For the sake of simplifying this problem and removing any guess work on how high the plane is flying, we'll say that our airplane is at 30,000 ft. as this is the average altitude for commercial airplanes.
I have a feeling this should also depend on the latitude where the plane is flying. Again, in an effort to simplify the problem, let's say that we're on the equator flying due west into the sunset.
We needn't set a parameter on how close the sun needs to be above the horizon to qualify as a sunset as the main idea here is to keep up with the sun. That is, the sun should appear stationary to a passenger on the plane.

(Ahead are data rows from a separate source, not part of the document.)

Formula  Space group  System  Functional  Remark  Result  experiment
wurtzite AlN  P63mc  at 12 GPa  r2SCAN+D4  -  volume 9.8 Å³ per atom  AlN (P63mc) at ambient pressure: volume 10.43 Å³/atom (diffraction)
Hf$_{5}$NbN$_{6}$  P$\bar{3}$m1  +0.5% biaxial strain in the (0001) plane  PET-OMAD-S (machine-learned potential)  -  volume 11.3 Å³ per atom  -
KNaBeF$_{4}$  P6$_{3}$  -  SevenNet-0 (machine-learned potential)  -  volume 16.0 Å³ per atom  -
TiWO5  Amm2  +4.5% uniaxial strain along [001], other dimensions held  PBE  -  mean distance to the nearest neighbour 1.893 Å; shortest distance from O to its first shell of neighbours 1.803 Å; longest distance from O to its first shell of neighbours 2.122 Å  -
AlB$_{2}$N$_{2}$P  P3m1  -  r2SCAN  -  lattice constant a 2.987 Å; lattice constant c 7.422 Å; density 3.115 g/cm³; mean distance to the nearest neighbour 1.654 Å  -
ordered GaP$_{0.2}$Sb$_{0.8}$  I$\bar{4}$  -  PBEsol+D3  -  hole mass (harmonic mean over directions) 0.055 m_e  -
NbSnS4  P-6m2  -  rev-vdW-DF2  -  volume 20.6 Å³ per atom  -
Pt  Fm-3m  +1.6% biaxial strain in the (001) plane, other dimensions held  PBEsol  -  density of states within about 0.2 eV of the Fermi level 1.866 states/eV per atom; mean Fermi velocity 4.121 10⁵ m/s; energy relative to the unstrained cell 13.40 meV/atom; mean in-plane stress, positive in tension 8.767 GPa  -
Sc$_{2}$InN$_{3}$  I4/mmm  -  AM05  doubtful: it includes the strain energy of another functional's geometry  energy of formation -1.38 eV per atom  -
ZrTi$_{2}$N$_{3}$  Immm  -  PET-OMAD-S (machine-learned potential)  -  volume 10.2 Å³ per atom  -
AgBePt2  Fm-3m, cubic  -  SevenNet-0 (machine-learned potential)  -  volume 14.8 Å³ per atom  -
wurtzite zinc sulfide  P6$_{3}$mc  -  LDA  -  theoretical smallest direct gap 2.452 eV  band gap 3.91 eV (2H, 2 K, gap at Gamma)
Ta$_{2}$WCo$_{9}$  R3m  +1.5% uniaxial strain along [0001], other dimensions held  PBEsol  -  mean distance to the nearest neighbour 2.461 Å; shortest distance from Ta to its first shell of neighbours 2.535 Å; longest distance from Ta to its first shell of neighbours 2.610 Å  -
zinc-blende gallium antimonide  -  at 2 GPa  r2SCAN  -  density 5.710 g/cm³; mean distance to the nearest neighbour 2.625 Å; shortest distance from Ga to another atom 2.625 Å  GaSb (F-43m) at ambient pressure: density 5.61 g/cm³ (300 K)
CdSn$_{2}$ZnO$_{4}$  Imm2  at 1.5 GPa  r2SCAN+D3(BJ)  -  lattice constant a 5.411 Å; lattice constant b 5.585 Å; lattice constant c 8.342 Å; density 6.314 g/cm³; mean distance to the nearest neighbour 2.083 Å; shortest distance from Zn to its first shell of neighbours 2.014 Å  -
ordered Ge$_{0.25}$Si$_{0.75}$O$_{2}$  C2/m  +2% biaxial strain in the (100) plane, other dimensions held  PET-OMAD-S (machine-learned potential)  -  energy relative to the unstrained cell 13.93 meV/atom; mean in-plane stress, positive in tension 12.99 GPa  -
WTiO$_{4}$  Cmmm  +2.4% shear strain between [100] and [010]  PBE  -  mean distance to the nearest neighbour 1.991 Å; shortest distance from O to its first shell of neighbours 1.969 Å; longest distance from O to its first shell of neighbours 2.030 Å  -
ScZrVMn  Pmmm  +2.25% shear strain between [100] and [010]  PBEsol  not the ground state  density of states within about 0.2 eV of the Fermi level 1.404 states/eV per atom; mean Fermi velocity 2.358 10⁵ m/s; spin polarisation near the Fermi level -33.53 %; largest spin moment on one atom 1.733 μB; energy relative to the unstrained cell 0.951 meV/atom; shear stress 0.850 GPa  -
VGeSi  Fdd2  -  r2SCAN  -  volume 13.5 Å³ per atom  -
ZrWAg$_{2}$S$_{4}$  P3m1  at 1 GPa  vdW-DF  -  volume 20.0 Å³ per atom  -
rutile (titanium dioxide)  -  -1.2% biaxial strain in the (100) plane  PET-OMAD-S (machine-learned potential)  -  energy relative to the unstrained cell 2.817 meV/atom; mean in-plane stress, positive in tension -3.901 GPa  -
orthorhombic cesium lead bromide  Pnma  -1.2% biaxial strain in the (001) plane  PBEsol  -  energy relative to the unstrained cell 1.033 meV/atom; mean in-plane stress, positive in tension -0.370 GPa  -
SrAl$_{2}$TiO$_{6}$  P$\bar{3}$m1  -  MACE-MPA-0 (machine-learned potential)  -  lowest optical phonon at the zone centre (negative if imaginary) 98.34 cm⁻¹  -
SnSi$_{2}$  Fm$\bar{3}$m  -  PBEsol  -  density 4.288 g/cm³; mean distance to the nearest neighbour 2.802 Å; lattice constant a 6.470 Å; shortest distance from Sn to another atom 2.802 Å  -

How fast do we need to move in order to keep up with the sun so that it appears stationary.
My first guess at answering this question is not very technical, but I want a more technical answer. Essentially, the question is to have "time" be unchanging. That is, the time of the day stays the same. We achieve this by moving across time zones. The earth is divided into 24 time zones each. if we're traveling at an altitude of 30,000 ft. Then the width of each time zone at our altitude should be approximately (not all time zones are equally spaced) should be $(1/24)*(2*\pi (r_{earth} +30,000ft))\approx 1039$ miles. Additionally, we need to cover each time zone in one hours time. Thus, $v_{aircraft} = 1039$ $mi/hr$. A quick google search turned up that the fastest aircraft (the Lockheed SR-71 Blackbird) has achieved a speed of 2193 mi/hr. So, assuming my approximation is somewhere near the real answer, this seems doable.
So, is my approximation in the right ballpark? Can someone take a more rigorous approach to this problem and find a better approximation than mine?
Edit: There appears to be aircrafts that can achieve much faster speeds than the aircraft I noted above.
Best Answer
good computation ...
let's assume that the plane flies on the equator , the earth circumference D= 40075 km ( wiki earth ) , its mean radius R= 6371 km and the altitude a= 10000 ft = 9.144 km. The day length d = 24h ( and not 23.9344 h in this case )
The upper circumference C = $D * (R+a) / R $ and the speed to be Sun oriented stationary is $C / d = 40075 * (( 6371+9.144) / 6371 ) / 24 = 1672.2 km/h = 1039.1 miles/h$